### Your objective
Answer these questions about the chat thread on adding DFA regular expression equivalence to mathlib.
(a) What GitHub username does Russell Emerine give?
(b) On which branch did Russell Emerine put the work he already had?
(c) In which version of Lean was Tom Kranz working on this?

### Passage for review
Zulip Chat Archive
Stream: new members
Topic: Adding DFA regular expression equivalence to mathlib
Russell Emerine (May 01 2022 at 22:15):
Hello y'all, I'm Russell, an undergrad at CMU. I have a working proof of the equivalence of regular expressions to DFAs. I'd like to add my proof to the lean 3 mathlib. How should I start a PR? I'd also like some opinions on how to formulate the key theorems and organize parts of the proofs, more details if anyone asks. Thanks to everyone here for running such an awesome project!
Yaël Dillies (May 01 2022 at 22:33):
Hey! @Fox Thomson and I had work towards it, so please show us so we can compare.
Yaël Dillies (May 01 2022 at 22:33):
Once the @maintainers have given you write access, you will be able to open a PR from the mathlib repo (not a fork).
Eric Wieser (May 01 2022 at 22:36):
(we can't give write access without a github username!)
Bryan Gin-ge Chen (May 01 2022 at 22:52):
Welcome! In case you haven't already seen it, we've got a page with some tips for new contributors: https://leanprover-community.github.io/contribute/index.html
Russell Emerine (May 01 2022 at 23:09):
Sorry, my github is just RussellEmerine
Bryan Gin-ge Chen (May 01 2022 at 23:50):
Russell Emerine said:
Sorry, my github is just RussellEmerine
Invite sent! https://github.com/leanprover-community/mathlib/invitations
Russell Emerine (May 04 2022 at 21:30):
i promise i'm working on this lol, there'll be new stuff in a new branch soon
Russell Emerine (May 05 2022 at 02:18):
Ok, now what I had already is on the branch RussellEmerine/DFA_equivalent_regular_expression
. I'll be making some of the more obvious changes soon, please let me know if there's anything in particular that needs to be fixed or reorganized.
Tom Kranz (Apr 24 2024 at 16:31):
Hi there, after seeing the TODO in the Regular Expression documentation, I've been playing around with this recently, as well – in Lean4, though. Is this still being worked on? There doesn't seem to be a mathlib4 branch for it and the mathlib branch has been dormant for about two years now. In my own implementation, I only got as far as proving ripping to preserve the language and I started out with an unnecessarily complicated language definition, so I'd be starting mostly from scratch anyway. I'd be happy to work on whatever implementation's already there or make my own if the porting effort would not be worth it.

### Data extracts
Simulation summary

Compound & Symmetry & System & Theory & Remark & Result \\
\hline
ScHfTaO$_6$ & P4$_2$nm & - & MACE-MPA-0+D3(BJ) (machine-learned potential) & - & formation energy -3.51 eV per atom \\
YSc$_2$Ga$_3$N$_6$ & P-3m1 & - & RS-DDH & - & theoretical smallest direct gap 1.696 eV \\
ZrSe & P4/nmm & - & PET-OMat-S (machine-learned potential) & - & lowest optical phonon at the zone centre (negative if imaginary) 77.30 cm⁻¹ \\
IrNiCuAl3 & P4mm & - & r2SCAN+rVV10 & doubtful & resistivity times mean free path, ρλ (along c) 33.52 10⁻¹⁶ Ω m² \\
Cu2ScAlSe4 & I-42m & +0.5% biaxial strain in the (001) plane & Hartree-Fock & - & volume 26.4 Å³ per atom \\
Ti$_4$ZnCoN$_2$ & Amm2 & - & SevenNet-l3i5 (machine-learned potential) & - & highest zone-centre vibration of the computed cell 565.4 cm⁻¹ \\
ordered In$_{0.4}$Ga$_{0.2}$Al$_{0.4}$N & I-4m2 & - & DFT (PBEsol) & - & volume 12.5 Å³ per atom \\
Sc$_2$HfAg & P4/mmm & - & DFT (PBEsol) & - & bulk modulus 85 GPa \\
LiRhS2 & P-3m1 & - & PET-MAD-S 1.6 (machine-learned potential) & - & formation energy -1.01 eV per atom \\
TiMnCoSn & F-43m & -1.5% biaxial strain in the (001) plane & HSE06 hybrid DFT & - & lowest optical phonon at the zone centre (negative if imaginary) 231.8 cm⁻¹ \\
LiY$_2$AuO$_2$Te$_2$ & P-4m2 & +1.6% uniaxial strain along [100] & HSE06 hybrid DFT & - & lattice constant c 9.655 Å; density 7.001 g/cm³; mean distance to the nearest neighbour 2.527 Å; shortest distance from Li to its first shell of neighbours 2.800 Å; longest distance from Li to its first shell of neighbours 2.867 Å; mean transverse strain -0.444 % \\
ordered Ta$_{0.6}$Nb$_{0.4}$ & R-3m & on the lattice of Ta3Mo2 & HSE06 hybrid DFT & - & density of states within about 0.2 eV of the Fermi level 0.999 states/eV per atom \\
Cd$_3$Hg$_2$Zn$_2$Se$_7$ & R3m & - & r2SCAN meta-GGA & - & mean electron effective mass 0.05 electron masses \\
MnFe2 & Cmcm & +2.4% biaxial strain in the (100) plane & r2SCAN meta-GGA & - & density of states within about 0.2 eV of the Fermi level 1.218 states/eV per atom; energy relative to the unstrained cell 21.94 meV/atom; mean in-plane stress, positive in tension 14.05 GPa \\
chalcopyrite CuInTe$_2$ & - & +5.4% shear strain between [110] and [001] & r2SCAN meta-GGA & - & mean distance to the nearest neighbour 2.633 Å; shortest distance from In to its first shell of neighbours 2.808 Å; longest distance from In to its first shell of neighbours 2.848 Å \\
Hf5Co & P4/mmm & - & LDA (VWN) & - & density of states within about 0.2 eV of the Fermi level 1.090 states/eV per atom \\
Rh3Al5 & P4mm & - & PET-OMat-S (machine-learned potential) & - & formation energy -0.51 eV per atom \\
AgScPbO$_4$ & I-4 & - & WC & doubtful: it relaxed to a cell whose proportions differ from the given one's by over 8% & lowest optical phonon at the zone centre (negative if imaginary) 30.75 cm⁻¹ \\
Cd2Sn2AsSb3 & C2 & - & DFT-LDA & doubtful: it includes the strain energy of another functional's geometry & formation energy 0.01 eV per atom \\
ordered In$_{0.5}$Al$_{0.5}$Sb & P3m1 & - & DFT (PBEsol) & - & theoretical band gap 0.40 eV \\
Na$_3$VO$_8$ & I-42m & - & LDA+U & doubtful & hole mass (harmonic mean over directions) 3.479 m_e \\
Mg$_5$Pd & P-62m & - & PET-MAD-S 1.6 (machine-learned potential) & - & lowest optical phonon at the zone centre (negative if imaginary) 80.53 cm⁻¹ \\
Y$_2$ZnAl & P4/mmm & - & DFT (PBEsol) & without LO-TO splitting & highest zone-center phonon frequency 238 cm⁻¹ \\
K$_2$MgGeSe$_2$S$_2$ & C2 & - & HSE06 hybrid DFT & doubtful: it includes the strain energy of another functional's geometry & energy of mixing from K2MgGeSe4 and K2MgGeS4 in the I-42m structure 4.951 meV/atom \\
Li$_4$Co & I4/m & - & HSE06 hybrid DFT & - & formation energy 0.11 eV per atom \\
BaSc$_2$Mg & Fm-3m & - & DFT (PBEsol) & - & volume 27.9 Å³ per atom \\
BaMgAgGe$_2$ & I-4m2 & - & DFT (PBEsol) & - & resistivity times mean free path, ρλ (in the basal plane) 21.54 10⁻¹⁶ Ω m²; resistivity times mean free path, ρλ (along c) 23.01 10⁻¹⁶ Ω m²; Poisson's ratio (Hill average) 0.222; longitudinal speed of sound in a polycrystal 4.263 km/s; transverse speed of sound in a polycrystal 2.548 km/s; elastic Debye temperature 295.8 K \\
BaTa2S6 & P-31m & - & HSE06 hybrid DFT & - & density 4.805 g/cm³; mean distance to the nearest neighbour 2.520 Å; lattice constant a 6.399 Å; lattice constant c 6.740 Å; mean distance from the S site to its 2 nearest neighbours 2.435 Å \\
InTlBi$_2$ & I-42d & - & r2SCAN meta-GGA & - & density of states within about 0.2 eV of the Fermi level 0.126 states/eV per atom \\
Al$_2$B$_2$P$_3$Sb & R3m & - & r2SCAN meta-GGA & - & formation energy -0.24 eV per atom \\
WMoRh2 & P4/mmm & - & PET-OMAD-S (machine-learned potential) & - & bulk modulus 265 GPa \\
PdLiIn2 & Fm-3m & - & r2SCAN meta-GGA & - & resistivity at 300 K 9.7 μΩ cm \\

---

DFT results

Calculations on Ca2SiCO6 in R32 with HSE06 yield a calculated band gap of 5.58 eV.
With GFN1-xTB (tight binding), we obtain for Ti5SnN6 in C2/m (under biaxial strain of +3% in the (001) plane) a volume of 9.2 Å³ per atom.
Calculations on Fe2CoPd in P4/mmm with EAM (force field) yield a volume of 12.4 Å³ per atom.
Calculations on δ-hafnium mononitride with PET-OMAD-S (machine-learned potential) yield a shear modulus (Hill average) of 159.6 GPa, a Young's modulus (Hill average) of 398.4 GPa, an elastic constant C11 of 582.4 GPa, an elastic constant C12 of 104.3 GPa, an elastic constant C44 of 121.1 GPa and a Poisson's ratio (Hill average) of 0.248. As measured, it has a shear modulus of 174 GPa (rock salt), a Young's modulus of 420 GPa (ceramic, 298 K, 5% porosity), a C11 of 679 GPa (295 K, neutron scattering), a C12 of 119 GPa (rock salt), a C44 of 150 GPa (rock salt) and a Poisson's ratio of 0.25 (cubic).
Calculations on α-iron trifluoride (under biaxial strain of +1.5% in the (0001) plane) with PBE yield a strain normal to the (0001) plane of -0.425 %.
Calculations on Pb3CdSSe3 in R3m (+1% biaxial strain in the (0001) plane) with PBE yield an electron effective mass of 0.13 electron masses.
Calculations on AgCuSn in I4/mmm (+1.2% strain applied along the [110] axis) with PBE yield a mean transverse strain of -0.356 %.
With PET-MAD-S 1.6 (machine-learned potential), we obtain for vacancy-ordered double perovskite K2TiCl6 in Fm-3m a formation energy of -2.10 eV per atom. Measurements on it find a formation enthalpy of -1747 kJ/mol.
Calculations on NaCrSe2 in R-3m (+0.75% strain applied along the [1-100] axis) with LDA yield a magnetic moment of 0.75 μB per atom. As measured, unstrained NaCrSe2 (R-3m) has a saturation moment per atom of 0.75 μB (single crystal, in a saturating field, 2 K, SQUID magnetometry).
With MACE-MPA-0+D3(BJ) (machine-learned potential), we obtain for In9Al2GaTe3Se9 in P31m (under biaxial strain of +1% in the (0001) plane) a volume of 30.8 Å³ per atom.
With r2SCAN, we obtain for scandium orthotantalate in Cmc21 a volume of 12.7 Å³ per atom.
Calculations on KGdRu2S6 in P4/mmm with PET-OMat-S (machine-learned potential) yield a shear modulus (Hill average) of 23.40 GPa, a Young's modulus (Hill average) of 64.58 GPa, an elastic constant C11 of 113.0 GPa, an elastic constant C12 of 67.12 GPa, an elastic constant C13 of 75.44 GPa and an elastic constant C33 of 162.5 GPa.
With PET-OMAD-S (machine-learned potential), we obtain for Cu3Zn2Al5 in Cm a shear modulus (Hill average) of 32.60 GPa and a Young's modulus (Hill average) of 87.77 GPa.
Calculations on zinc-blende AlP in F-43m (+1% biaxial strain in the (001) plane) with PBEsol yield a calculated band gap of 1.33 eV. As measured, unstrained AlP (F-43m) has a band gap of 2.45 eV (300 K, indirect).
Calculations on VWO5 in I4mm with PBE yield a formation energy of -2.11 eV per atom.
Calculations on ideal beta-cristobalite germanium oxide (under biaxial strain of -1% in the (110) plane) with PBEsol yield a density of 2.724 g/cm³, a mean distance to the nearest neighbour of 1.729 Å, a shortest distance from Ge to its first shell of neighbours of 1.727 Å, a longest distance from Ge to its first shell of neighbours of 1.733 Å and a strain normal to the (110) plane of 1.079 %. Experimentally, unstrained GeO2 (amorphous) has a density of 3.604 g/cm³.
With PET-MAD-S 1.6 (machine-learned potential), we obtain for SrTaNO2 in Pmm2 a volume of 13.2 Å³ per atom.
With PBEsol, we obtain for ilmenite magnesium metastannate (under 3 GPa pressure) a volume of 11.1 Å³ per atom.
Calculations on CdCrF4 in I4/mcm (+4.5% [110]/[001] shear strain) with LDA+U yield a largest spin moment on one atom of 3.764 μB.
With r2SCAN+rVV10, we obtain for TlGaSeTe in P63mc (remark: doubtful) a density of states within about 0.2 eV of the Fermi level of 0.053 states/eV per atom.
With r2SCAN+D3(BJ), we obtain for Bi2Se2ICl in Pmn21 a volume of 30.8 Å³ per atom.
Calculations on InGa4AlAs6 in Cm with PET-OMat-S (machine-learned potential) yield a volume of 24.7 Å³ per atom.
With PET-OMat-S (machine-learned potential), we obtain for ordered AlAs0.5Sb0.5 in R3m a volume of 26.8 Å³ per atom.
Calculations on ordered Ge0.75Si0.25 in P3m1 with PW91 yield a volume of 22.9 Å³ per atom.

---

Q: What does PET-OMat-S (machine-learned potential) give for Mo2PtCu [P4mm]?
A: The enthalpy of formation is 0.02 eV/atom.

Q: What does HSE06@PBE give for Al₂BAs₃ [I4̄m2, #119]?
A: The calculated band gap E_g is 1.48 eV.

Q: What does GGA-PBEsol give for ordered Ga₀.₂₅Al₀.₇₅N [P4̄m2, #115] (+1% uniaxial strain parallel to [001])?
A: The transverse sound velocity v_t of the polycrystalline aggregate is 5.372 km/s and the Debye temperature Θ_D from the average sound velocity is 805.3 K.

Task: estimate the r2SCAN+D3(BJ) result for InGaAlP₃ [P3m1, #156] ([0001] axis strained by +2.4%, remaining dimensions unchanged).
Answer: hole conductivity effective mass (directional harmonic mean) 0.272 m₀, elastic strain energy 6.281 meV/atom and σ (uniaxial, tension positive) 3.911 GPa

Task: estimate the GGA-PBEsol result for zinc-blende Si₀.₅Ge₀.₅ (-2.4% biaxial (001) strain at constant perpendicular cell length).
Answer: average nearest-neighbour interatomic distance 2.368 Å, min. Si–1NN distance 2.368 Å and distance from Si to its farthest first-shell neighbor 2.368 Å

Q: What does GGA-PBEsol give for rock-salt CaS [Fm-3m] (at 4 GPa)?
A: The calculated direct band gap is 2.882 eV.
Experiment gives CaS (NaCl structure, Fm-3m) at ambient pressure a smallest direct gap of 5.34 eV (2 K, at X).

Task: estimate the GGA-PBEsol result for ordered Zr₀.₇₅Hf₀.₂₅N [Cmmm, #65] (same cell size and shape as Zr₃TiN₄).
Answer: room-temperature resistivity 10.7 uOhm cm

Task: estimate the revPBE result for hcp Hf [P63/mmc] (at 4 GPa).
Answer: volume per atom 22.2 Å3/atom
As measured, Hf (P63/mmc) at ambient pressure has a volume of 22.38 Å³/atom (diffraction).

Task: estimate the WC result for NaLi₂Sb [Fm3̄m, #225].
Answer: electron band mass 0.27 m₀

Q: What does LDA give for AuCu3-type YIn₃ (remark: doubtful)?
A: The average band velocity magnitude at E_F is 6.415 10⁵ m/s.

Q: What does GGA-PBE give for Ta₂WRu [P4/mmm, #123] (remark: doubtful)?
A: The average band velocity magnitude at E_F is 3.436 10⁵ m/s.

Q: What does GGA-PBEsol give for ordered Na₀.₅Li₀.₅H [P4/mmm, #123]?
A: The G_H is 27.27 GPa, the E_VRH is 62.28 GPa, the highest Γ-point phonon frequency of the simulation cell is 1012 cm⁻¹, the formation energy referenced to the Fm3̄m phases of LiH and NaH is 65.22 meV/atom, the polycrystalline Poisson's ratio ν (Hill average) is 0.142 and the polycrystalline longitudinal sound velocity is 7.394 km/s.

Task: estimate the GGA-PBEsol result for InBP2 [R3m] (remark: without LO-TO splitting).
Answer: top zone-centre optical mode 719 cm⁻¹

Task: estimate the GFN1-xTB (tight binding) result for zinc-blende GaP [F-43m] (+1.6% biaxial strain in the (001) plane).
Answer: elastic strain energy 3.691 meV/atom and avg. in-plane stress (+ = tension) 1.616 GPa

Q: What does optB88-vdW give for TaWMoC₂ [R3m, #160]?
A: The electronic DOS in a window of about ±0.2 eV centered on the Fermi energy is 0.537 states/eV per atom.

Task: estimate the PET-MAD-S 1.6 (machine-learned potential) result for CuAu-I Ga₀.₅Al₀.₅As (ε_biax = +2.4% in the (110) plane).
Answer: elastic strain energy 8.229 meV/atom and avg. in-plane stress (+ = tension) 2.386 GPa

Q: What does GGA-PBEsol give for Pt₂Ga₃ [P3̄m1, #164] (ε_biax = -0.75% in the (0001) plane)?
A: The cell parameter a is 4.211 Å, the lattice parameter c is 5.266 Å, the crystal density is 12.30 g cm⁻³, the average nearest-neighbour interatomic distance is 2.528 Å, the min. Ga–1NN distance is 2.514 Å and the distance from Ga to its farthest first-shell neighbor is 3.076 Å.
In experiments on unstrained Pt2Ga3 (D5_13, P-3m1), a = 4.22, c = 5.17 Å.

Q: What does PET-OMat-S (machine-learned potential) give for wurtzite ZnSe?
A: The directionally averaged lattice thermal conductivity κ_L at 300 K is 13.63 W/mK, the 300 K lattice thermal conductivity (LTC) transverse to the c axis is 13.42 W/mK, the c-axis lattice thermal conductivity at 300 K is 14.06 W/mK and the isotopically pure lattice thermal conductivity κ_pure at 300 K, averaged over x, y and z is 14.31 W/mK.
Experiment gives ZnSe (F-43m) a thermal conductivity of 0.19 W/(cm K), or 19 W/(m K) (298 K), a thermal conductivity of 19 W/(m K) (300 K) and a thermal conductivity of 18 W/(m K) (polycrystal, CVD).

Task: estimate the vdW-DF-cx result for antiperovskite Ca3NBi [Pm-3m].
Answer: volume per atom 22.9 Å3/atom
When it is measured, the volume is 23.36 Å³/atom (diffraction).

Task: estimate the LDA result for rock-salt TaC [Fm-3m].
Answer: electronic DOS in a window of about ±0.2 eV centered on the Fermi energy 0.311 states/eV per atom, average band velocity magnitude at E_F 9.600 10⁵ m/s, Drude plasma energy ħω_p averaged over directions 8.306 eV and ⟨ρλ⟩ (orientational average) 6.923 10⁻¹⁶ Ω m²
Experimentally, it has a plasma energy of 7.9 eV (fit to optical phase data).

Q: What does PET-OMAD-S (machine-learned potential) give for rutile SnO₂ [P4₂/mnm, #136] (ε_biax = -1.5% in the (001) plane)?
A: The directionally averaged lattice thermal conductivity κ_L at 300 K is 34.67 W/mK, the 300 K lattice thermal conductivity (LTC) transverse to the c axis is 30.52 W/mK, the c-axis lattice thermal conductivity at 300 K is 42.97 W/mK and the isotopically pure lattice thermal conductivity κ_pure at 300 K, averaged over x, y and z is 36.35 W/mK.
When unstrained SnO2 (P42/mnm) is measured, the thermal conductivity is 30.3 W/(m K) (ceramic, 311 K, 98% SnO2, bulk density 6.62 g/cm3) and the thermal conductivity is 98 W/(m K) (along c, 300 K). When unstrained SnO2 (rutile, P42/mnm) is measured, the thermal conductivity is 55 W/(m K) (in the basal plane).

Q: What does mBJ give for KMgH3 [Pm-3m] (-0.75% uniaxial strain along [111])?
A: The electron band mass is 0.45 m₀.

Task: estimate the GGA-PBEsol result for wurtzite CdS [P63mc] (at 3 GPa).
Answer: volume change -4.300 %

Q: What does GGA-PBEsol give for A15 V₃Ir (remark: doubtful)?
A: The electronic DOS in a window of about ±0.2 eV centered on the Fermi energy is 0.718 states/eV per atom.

### Response area
(a) RussellEmerine
(b) RussellEmerine/DFA_equivalent_regular_expression
(c) Lean4